**Document excerpt**:
------------------------

Simple "=" is used for immediate assignment of values; entering "x=2" means that "x" will be interpreted as having the value of 2 from now on. (The Mathematica jargon for this assignment of values is the "Set" command.)

Delayed assignment of values

The expression ":=" is used for delayed assignment, where the rule on the right side is associated with the left side, as opposed to the current value of the right side being associated with the left. For instance the commands

x=1
y = 3*x
x=2
z=y
give z the value 3 (changing x after y was defined has no effect on y). On the other hand, the commands
x=1
y := 3*x
x=2
z=y
give z the value 6. (In Mathematica, ":=" is called the " SetDelayed " command.)

Checking for equality

The expression "==" is used to check equality of the terms on the left and the right; when evaluated, it returns "True" or "False" . "==" is called the "Equal" command. For instance " 1+1==2" returns True. (There is a stronger version of "==", namely "===", which will not return True if there is any doubt whatsoever that the two terms evaluate to exactly the same thing. For instance "1 === 1.0" returns False, because the left side is the integer 1 and the right side is the floating point number 1.0; it is possible that the 1.0 had been obtained through a calculation involving some rounding errors and so it should not be viewed as being identical to the whole number 1.)

------------------------

**Apply what you read**:
• A. According to the excerpt on Mathematica assignment and equality, why does "1 === 1.0" return False? Explain in one to three sentences.
• B. What is the ":=" command called in Mathematica, according to the excerpt on assignment and equality?

**Given data**:
------------------------

[0.0, 7.79, 3.84], [2.04, 3.19, 3.89], [2.04, 5.92, 4.83], [2.04, 8.68, 5.68], [0.0, 4.1, 5.72], [2.04, 2.27, 6.64], [0.02, 0.45, 7.56], [2.04, 5.02, 7.59], [2.04, 7.79, 8.47], [2.04, 1.38, 9.43], [-0.01, 5.91, 9.4], [2.04, 4.03, 10.44], [2.04, 6.65, 10.96], [-0.12, 2.31, 11.27], [2.04, 2.01, 12.62], [2.04, 7.8, 13.26], [2.04, 5.05, 14.33], [0.06, 6.87, 15.06], [2.04, 2.32, 15.26], [2.04, 8.73, 16.0], [0.04, 1.38, 16.99], [2.04, 5.98, 17.0], [2.04, 3.24, 17.96], [2.04, 0.47, 18.84], [0.01, 5.06, 18.89], [2.04, 6.88, 19.78], [0.0, 8.7, 20.69], [2.04, 4.13, 20.74], [2.04, 1.37, 21.58], [2.04, 7.78, 22.52], [0.0, 3.23, 22.57], [2.04, 5.04, 23.54], [2.04, 2.36, 24.16], [6.13, 6.92, 2.26], [6.13, 0.46, 2.87], [4.08, 7.79, 3.84], [6.13, 3.19, 3.89], [6.13, 5.92, 4.82], [6.12, 8.68, 5.67], [4.08, 4.1, 5.72], [6.12, 2.28, 6.62], [4.07, 0.45, 7.56], [6.13, 5.02, 7.56], [6.11, 7.78, 8.42], [6.12, 1.35, 9.34], [4.09, 5.91, 9.4], [6.14, 4.11, 10.34], [6.13, 6.78, 10.95], [4.2, 2.31, 11.27], [6.16, 0.57, 11.96], [6.17, 3.05, 13.01], [6.13, 7.6, 13.4], [6.14, 5.15, 14.47], [4.03, 6.87, 15.06], [6.14, 2.23, 15.48], [6.13, 8.69, 16.06], [4.05, 1.38, 16.99], [6.13, 5.96, 17.08], [6.13, 3.24, 18.01], [6.12, 0.48, 18.84], [4.08, 5.06, 18.89], [6.12, 6.88, 19.79], [4.08, 8.7, 20.69], [6.12, 4.13, 20.76], [6.12, 1.37, 21.59], [6.13, 7.78, 22.52], [4.08, 3.23, 22.57], [6.12, 5.04, 23.55], [6.13, 2.36, 24.15], [10.22, 6.92, 2.26], [10.22, 0.46, 2.87], [8.17, 7.79, 3.84], [10.22, 3.19, 3.89], [10.22, 5.92, 4.83], [10.22, 8.68, 5.67], [8.17, 4.11, 5.72], [10.22, 2.28, 6.62], [8.17, 0.45, 7.52], [10.22, 5.02, 7.56], [10.24, 7.78, 8.42], [10.23, 1.35, 9.34], [8.17, 5.91, 9.37], [10.2, 4.11, 10.35], [10.21, 6.78, 10.95], [8.17, 2.3, 11.27], [10.18, 0.57, 11.96], [10.16, 3.05, 13.01], [10.22, 7.6, 13.4], [10.21, 5.15, 14.47], [8.17, 6.88, 15.13], [10.21, 2.23, 15.48], [10.22, 8.69, 16.06], [8.17, 1.37, 17.04], [10.22, 5.96, 17.08], [10.22, 3.24, 18.01], [10.22, 0.48, 18.84], [8.17, 5.05, 18.9], [10.22, 6.88, 19.79], [8.17, 8.7, 20.69], [10.22, 4.13, 20.75], [10.22, 1.37, 21.59], [10.22, 7.78, 22.52], [8.17, 3.23, 22.58], [10.22, 5.03, 23.55], [10.22, 2.36, 24.16]]}, "run_times": ["search for forms and paths on the learned potential PET-MAD (167 atoms): 5,658 s on 16 vCPUs (AMD EPYC).", "r²SCAN relaxations of forms, paths and saddles in the DFT code, 18 runs (107 to 167 atoms): 107 to 578 s each on 8 vCPUs (AMD EPYC, Intel Xeon).", "search for forms and paths on the learned potential PET-MAD, 7 runs (107 to 167 atoms): 2 to 563 s each on 8 vCPUs (AMD EPYC, Intel Xeon).", "r²SCAN single point, with a search for lower electronic states, in the DFT code, 10 runs (167 atoms): 21 to 32 s each on one H200.", "PBEsol stresses of the perfect crystal, for its lattice, in the DFT code (4 atoms): 5 s on 16 vCPUs (AMD EPYC).", "PBEsol single point, with a search for lower electronic states, in the DFT code, 6 runs (167 to 168 atoms): 15 to 16 s each on one H200.", "RPBE stresses of the perfect crystal, for its lattice, in the DFT code (4 atoms): 5 s on 16 vCPUs (AMD EPYC).", "RPBE single point, with a search for lower electronic states, in the DFT code, 6 runs (167 to 168 atoms): 15 to 16 s each on one H200.", "r²SCAN single point, with a search for lower electronic states, in the DFT code (168 atoms): 498 s on 16 vCPUs (AMD EPYC).", "r²SCAN single point, with a search for lower electronic states, in the DFT code, 9 runs (107 to 108 atoms): 149 to 561 s each on 8 vCPUs (AMD EPYC).", "PBEsol single point, with a search for lower electronic states, in the DFT code, 3 runs (107 to 108 atoms): 85 to 105 s each on 8 vCPUs (AMD EPYC).", "RPBE single point, with a search for lower electronic states, in the DFT code, 3 runs (107 to 108 atoms): 95 to 111 s each on 8 vCPUs (AMD EPYC)."]}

------------------------

**Solutions below**:
• A. The left side is the integer 1, while the right side is the floating point number 1.0. Since the 1.0 could have been obtained through a calculation involving some rounding errors, it should not be viewed as being identical to the whole number 1.

• B. The "SetDelayed" command.